At the heart of the Tax Justice Together Project is the problem of tax avoidance. Every year $160bn is shifted out of developing countries and into ‘tax havens’, which are countries (geographical locations) who set very low corporate tax rates in order to attract business. When a company uses tax loopholes to move its profits out of the country in which it was generated, it prevents that country from collecting tax that could otherwise tackle poverty and inequality, and pay for basic life-saving services such as healthcare and education.
Our project is about increasing critical understanding and active engagement, alongside campaigners in the global south, in pan-European efforts towards progressive and fair reform of global tax policies. We have identified key structural problems in the current tax system and aim to affect policy change on a global, international and national level.
What are the problems we want to address and the changes we want to see?
International tax system
The global tax system is biased towards the interests of rich countries and is set up so that multinational companies can slash their tax bills by exploiting tax loopholes. A fair tax system can only be developed if all countries involved are at the table and have equal say in what their taxing rights are. Currently, four fifths of the world’s countries are not represented in such negotiations, whilst big business has a disproportionate influence on the process.
Global - The European Union and EU members’ states support the establishment of a global forum for inclusive and fair negotiations on international corporate tax reform.
One of the key principles of tax havens is that they offer confidentiality – this means profits in tax havens are hidden profits – they are ‘offshore’. Corporate secrecy facilitates tax avoidance, as it allows multinational companies to shift profits between subsidiaries without scrutiny. Requiring multinational companies to publicly report key economic data such as sales, turnover, employment and profit on a country by country basis would give developing country tax authorities and civil society groups a powerful tool to identify where profit shifting and tax avoidance may be occurring.
Pan-European – The introduction of Country by Country Reporting (CBCR) and more transparent accounting rules that oblige large companies in any sector to publish key financial information which would help ensure tax authorities can act to make sure large companies pay their fair share.
When a company makes profit in one country and moves it to a subsidiary in another, it pays tax on the transaction. Tax treaties were originally designed to prevent double taxation whereby the same income is taxed in both the country form which it came, and the country in which it ends up - they are used to reduce a country’s capacity to tax a financial flow. However, the problem often faced by developing countries, is that when the treaty is signed it contains more favourable taxing rights for the rich country and leaves the poorer country with reduced capacity to tax the transaction. Tax treaties are being used as a tool to lower taxation on cross-border transactions and therefore keep an unfair share of profits.
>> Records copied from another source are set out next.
Simulation summary

Q: What does mTASK give for ordered Zn$_{0.5}$Mg$_{0.5}$Se$_{0.25}$Te$_{0.75}$ (R3m)?
A: The calculated smallest direct gap is 3.107 eV.

Task: estimate the PBEsol result for Ta3Mo3Ge2Si (P-62m).
Answer: elastic constant C33 342.7 GPa, elastic constant C44 139.8 GPa, Poisson's ratio (Hill average) 0.285, longitudinal speed of sound in a polycrystal 5.732 km/s, transverse speed of sound in a polycrystal 3.145 km/s and elastic Debye temperature 419.6 K

Q: What does HSE06 give for Cs2NaZnF6 (Fm-3m) (at 4 GPa) (remark: without LO-TO splitting)?
A: The top optical phonon is 428 cm-1.

Task: estimate the SevenNet-l3i5+D3(BJ) (machine-learned potential) result for LuScSe$_{2}$BrCl (Pmm2).
Answer: lowest optical phonon at the zone centre (negative if imaginary) 51.61 cm⁻¹

Task: estimate the r2SCAN result for Cu2Ge4Sb5As (Cm).
Answer: density of states within about 0.4 eV of the Fermi level 0.138 states/eV per atom, highest zone-centre vibration of the computed cell 248.2 cm⁻¹ and energy of mixing from CuGe2As3 and CuGe2Sb3 in the Imm2 structure 0.535 meV/atom

Task: estimate the HSE06 result for CuCrSe2 (R3m).
Answer: volume 19.3 Å³/atom
In experiments on it, the volume is 18.89 Å³/atom (diffraction).

Q: What does PBEsol give for YScSe$_{2}$ (R3m) (remark: doubtful)?
A: The resistivity from phonons at 300 K (in the basal plane) is 37.25 μΩ cm, the resistivity from phonons at 300 K (along c) is 76.32 μΩ cm, the electron-phonon coupling constant λ is 0.162 and the electrons' mean free path at 300 K is 10.50 nm.

Task: estimate the HSE06 result for TaP (I4$_{1}$md).
Answer: highest zone-centre vibration of the computed cell 423.3 cm⁻¹

Q: What does PET-OMat-S (machine-learned potential) give for NiAgBi$_{2}$ (P$\bar{3}$m1)?
A: The highest zone-centre vibration of the computed cell is 172.8 cm⁻¹.

Q: What does HSE06 give for Al$_{6}$PAs$_{5}$ (P$\bar{4}$m2) (at 1 gigapascals)?
A: The calculated smallest direct gap is 2.097 eV.

Task: estimate the Stillinger-Weber (force field) result for Zn2HgSe2Te (Cm) (+2.25% shear strain between [100] and [010]).
Answer: energy relative to the unstrained cell 1.050 meV/atom and shear stress 0.573 GPa

Task: estimate the PBEsol result for ordered Ga$_{0.25}$Al$_{0.75}$As (P$\bar{4}$3m) (biaxial ε$_{∥}$ = -3%, (001) plane) (remark: without LO-TO splitting).
Answer: top optical phonon 391 cm-1

Task: estimate the PET-OMAD-S (machine-learned potential) result for ordered CdS$_{0.2}$Se$_{0.6}$Te$_{0.2}$ (R3m).
Answer: volume 28.6 Å³/atom

Q: What does HSE06 give for AgZr4InC2 (P-6m2)?
A: The volume is 17.8 Å³/atom.

Task: estimate the r²SCAN+rVV10 result for Sn3C2Si3 (P3m1).
Answer: density of states within about 0.2 eV of the Fermi level 0.302 states/eV per atom

Q: What does PBEsol give for Hf$_{2}$MoCu (P4/mmm) (with the lattice vectors of Hf$_{2}$MoPt)?
A: The density of states within about 0.2 eV of the Fermi level is 0.885 states/eV per atom, the mean Fermi velocity is 3.959 10⁵ m/s, the Drude plasma energy (mean over directions) is 4.990 eV, the Drude plasma energy (in the basal plane) is 5.036 eV, the Drude plasma energy (along c) is 4.897 eV and the resistivity times mean free path, ρλ (mean over directions) is 9.049 10⁻¹⁶ Ω m².

Q: What does SevenNet-0 (machine-learned potential) give for Au4In7Pd (P-43m) (remark: doubtful: the cell and its end members may not have kept one structure)?
A: The energy of mixing from AuIn2 and AuPd2 in the Fm-3m structure is -38.28 meV/atom.

Q: What does WC give for NbMoPt$_{6}$ (P$\bar{6}$m2)?
A: The density of states within about 0.4 eV of the Fermi level is 0.685 states/eV per atom.

Q: What does r2SCAN give for La2Ga2TeSe3 (Pm)?
A: The volume is 26.1 Å³/atom.

Q: What does HSE06 give for HfSi$_{2}$GeO$_{8}$ (Cmm2)?
A: The calculated band gap is 4.65 eV.

Q: What does PET-MAD-S 1.6+D3(BJ) (machine-learned potential) give for Sc2Se3 (P-3m1)?
A: The energy of formation is -1.92 eV/atom.

Task: estimate the HSE06 result for Sc2NiAs (Amm2) (-3% biaxial strain in the (001) plane).
Answer: volume 17.0 Å³/atom

Task: estimate the PET-OMAD-S (machine-learned potential) result for alpha-SnS (biaxial ε$_{∥}$ = -1%, (100) plane) (remark: doubtful: it relaxed to a cell whose proportions differ from the given one's by over 8%).
Answer: energy relative to the unstrained cell 1.315 meV/atom and mean in-plane stress, positive in tension -0.846 GPa

Q: What does r²SCAN+D4 give for In$_{2}$Al$_{5}$P$_{3}$As$_{4}$ (R3m) (uniaxially strained by -4.5% along [0001], zero transverse strain)?
A: The energy relative to the unstrained cell is 23.27 meV/atom and the uniaxial stress, positive in tension is -7.301 GPa.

Within WC, RbRhTe2 (R-3m) is found to have a theoretical smallest valence-to-conduction band gap at the same k-point of 0.642 eV. Within r²SCAN+D3(BJ)-ATM+SOC, LaYO3 (R-3) is found to have a theoretical smallest valence-to-conduction band gap at the same k-point of 4.881 eV. Within HSE06 hybrid DFT, 10H-silicon carbide (P3m1) (+1% axial strain along [0001] at fixed cross-section) is found to have a theoretical smallest valence-to-conduction band gap at the same k-point of 4.143 eV. In experiments on unstrained SiC (3C, F-43m), the smallest direct gap is 5.8 eV (X5v-X1c critical point transition, assigned with band calculation, reflectivity). Mg2ZnO3 (P-6m2) (+2% (0001) biaxial strain) was studied in r2SCAN meta-GGA, where its theoretical smallest valence-to-conduction band gap at the same k-point equals 2.967 eV. Within DFT-LDA, KSc2F7 (Cmmm) is found to have a theoretical smallest valence-to-conduction band gap at the same k-point of 6.030 eV. Within r2SCAN meta-GGA, SiSn (P-6m2) (at 1.5 gigapascals) is found to have a theoretical smallest valence-to-conduction band gap at the same k-point of 0.446 eV. Within HSE06 hybrid DFT, HfSeTe (P3m1) (remark: doubtful) is found to have a theoretical smallest valence-to-conduction band gap at the same k-point of 1.352 eV. Within DD-r²SCANH, Cs2ZrF6 (cesium hexafluorozirconate) (P-3m1) is found to have a theoretical smallest valence-to-conduction band gap at the same k-point of 12.34 eV. layered hexagonal MgMoN2 (-1.5% (10-10) biaxial strain) was studied in HSE06 hybrid DFT, where its theoretical smallest valence-to-conduction band gap at the same k-point equals 2.215 eV. Within GW (G0W0 from HSE06), Li3Sr3P2Sb (P-62m) is found to have a theoretical smallest valence-to-conduction band gap at the same k-point of 2.179 eV. Ba2AlBiO6 (R-3) (cell parameters taken from Ba2ScBiO6) was studied in HSE06 hybrid DFT, where its theoretical smallest valence-to-conduction band gap at the same k-point equals 0.611 eV. AuBS2 (P21) was studied in DFT-LDA, where its theoretical smallest valence-to-conduction band gap at the same k-point equals 0.786 eV. Within DFT-LDA, Sr4SSe3 (Pmmm) (on the lattice of Ba4SSe3) is found to have a theoretical smallest valence-to-conduction band gap at the same k-point of 2.030 eV. Within B3PW91, TiSi2C3 (P3m1) is found to have a theoretical smallest valence-to-conduction band gap at the same k-point of 2.420 eV. Within DD-PBE0, GeAsSe (Pnna) (-3% biaxial strain in the (001) plane) is found to have a theoretical smallest valence-to-conduction band gap at the same k-point of 2.432 eV. MgZnHg2S4 (I-42m) (cell parameters taken from MgCdHg2S4) was studied in HSE06 hybrid DFT, where its theoretical smallest valence-to-conduction band gap at the same k-point equals 1.660 eV. TlCdAsCl6 (P312) (cell parameters taken from TlCdSbCl6) was studied in GLLB-SC, where its theoretical smallest valence-to-conduction band gap at the same k-point equals 4.926 eV. Within r2SCAN meta-GGA, InGaN2 (R3m) is found to have a theoretical smallest valence-to-conduction band gap at the same k-point of 0.441 eV. Experiment gives In0.5Ga0.5N (alloy, wurtzite, P63mc) a band gap of 1.75 eV (film, 295 K, optical absorption). Within M08-HX, half-Heusler HfRhAs is found to have a theoretical smallest valence-to-conduction band gap at the same k-point of 3.248 eV. Within HSE06 hybrid DFT, TiGeO4 (Cmmm) (uniaxially strained by -1.5% along [001]) is found to have a theoretical smallest valence-to-conduction band gap at the same k-point of 2.923 eV. Within DFT-LDA, Pb5S3Se2 (R-3m) (remark: doubtful: the gap is so narrow that the bands may be crossed or inverted) is found to have a theoretical smallest valence-to-conduction band gap at the same k-point of 0.024 eV. Within DD-RSH-CAM, Mg3HgTe4 (P-43m) (+3% axial strain along [001] at fixed cross-section) is found to have a theoretical smallest valence-to-conduction band gap at the same k-point of 2.197 eV. Within HSE06 hybrid DFT, Zn4Se3Te (Pmm2) is found to have a theoretical smallest valence-to-conduction band gap at the same k-point of 2.197 eV. YCd2PO6 (R-3) was studied in DD-r²SCANH, where its theoretical smallest valence-to-conduction band gap at the same k-point equals 4.594 eV. Within r2SCAN meta-GGA, Li2TiN2 (P-3m1) is found to have a theoretical smallest valence-to-conduction band gap at the same k-point of 1.798 eV. Within DFT (PBEsol), CdGaSbS (R3m) (-2.4% (11-20) biaxial strain) (remark: doubtful: the gap is so narrow that the bands may be crossed or inverted) is found to have a theoretical smallest valence-to-conduction band gap at the same k-point of 0.041 eV. Cs2AlF5 (cesium pentafluoroaluminate) (P4/mmm) was studied in sX-LDA, where its theoretical smallest valence-to-conduction band gap at the same k-point equals 8.305 eV and its reciprocal of the direction-averaged inverse hole effective mass equals 2.517 m₀. Within TASK, AgCuZnSiSe4 (I-4) (+0.5% (100) biaxial strain) is found to have a theoretical smallest valence-to-conduction band gap at the same k-point of 1.383 eV. Within r²SCANh, TiSiC2 (R3m) (at 4.5 gigapascals) is found to have a theoretical smallest valence-to-conduction band gap at the same k-point of 2.232 eV. Al4SiGe3P4 (Cm) ((001) biaxial strain, ε∥ = +2%, ε⊥ = 0) was studied in DFT (PBEsol), where its theoretical smallest valence-to-conduction band gap at the same k-point equals 0.507 eV. Ti3TeO5 (P31m) was studied in r²SCAN+D3(BJ)-ATM, where its theoretical smallest valence-to-conduction band gap at the same k-point equals 1.717 eV. cubic magnesium silicide (+2% axial strain along [111] at fixed cross-section) was studied in r2SCAN meta-GGA, where its theoretical smallest valence-to-conduction band gap at the same k-point equals 2.271 eV. Experimentally, unstrained Mg2Si (fluorite, Fm-3m) has a smallest direct gap of 2.1 eV (Γ15 to Γ1 transition, from optical spectra).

National – The climate around tax is different in each of the 19 countries in which we are working. Our partners will work on any national policy change that will contribute towards the specific project objective, such as the push for EU member states to shift the taxing rights to countries in the global south through the reform of tax treaties.
Who are we and what will our approach be?
Tax Justice Together is made up of 24 Partners representing ActionAid and Oxfam families as well as 8 other European and Latin-American NGOs all committed to finding exciting and engaging ways to get citizens in Europe and Global South talking about tax, and taking action to demand a fairer system. In addition to national campaigns contributing to our overall objectives, we will also be organising joint activities across four main areas: communication, training, mobilisation and influencing. Some of the most exciting activities include Campaigner’s Conferences, Inter-rail tour, Blog Action Day, joint media stunts, training and many events in 19 countries including film screenings, talks, tax tours and street actions.
Global Tax Body welcomes Financing for Development negotiators (Eurodad: Global Week of Action)
Our vision on development aid in 3 questions
Why should we care about development aid?
Development aid is a crucial stream of funding for the world’s poorest communities. For some it is a lifeline against a back drop of corporate tax avoidance that prevents countries from collecting the tax revenue needed to provide basic services that we in Western societies take for granted. By acknowledging the interconnectedness as well as structural problems of the global economic order, it is our responsibility to address the issues, which prevent countries in the Global South from sustainable development and ensuring economic, social and human rights for all.
What is the added value of the EU as a global player?
The EU and its member states are the largest donors of development aid in the world, and yet developing countries loose $160bn every year. 2015 is the Year for Development which provides an opportunity for the EU and its member states to lead on promoting fair and equitable tax reform as a driver for inclusive and sustainable growth, reducing poverty and inequality, and promoting fairer relations between developed and developing countries, in the context of the post-Millennium Development Goals consensus.
How can each of us make a difference?
It is our individual responsibility to recognise and use the voice of civil society to influence change. We are not citizens only on Election Day, but can and should use our voice to keep decision-makers as well as global corporations accountable every day. Being aware of the injustice many of the world communities experience on daily basis is the beginning of change. Through understanding the inter-relations between the developed and developing countries, and by taking joint actions, holding decision-makers accountable on a national, European and global level, we can drive change forward.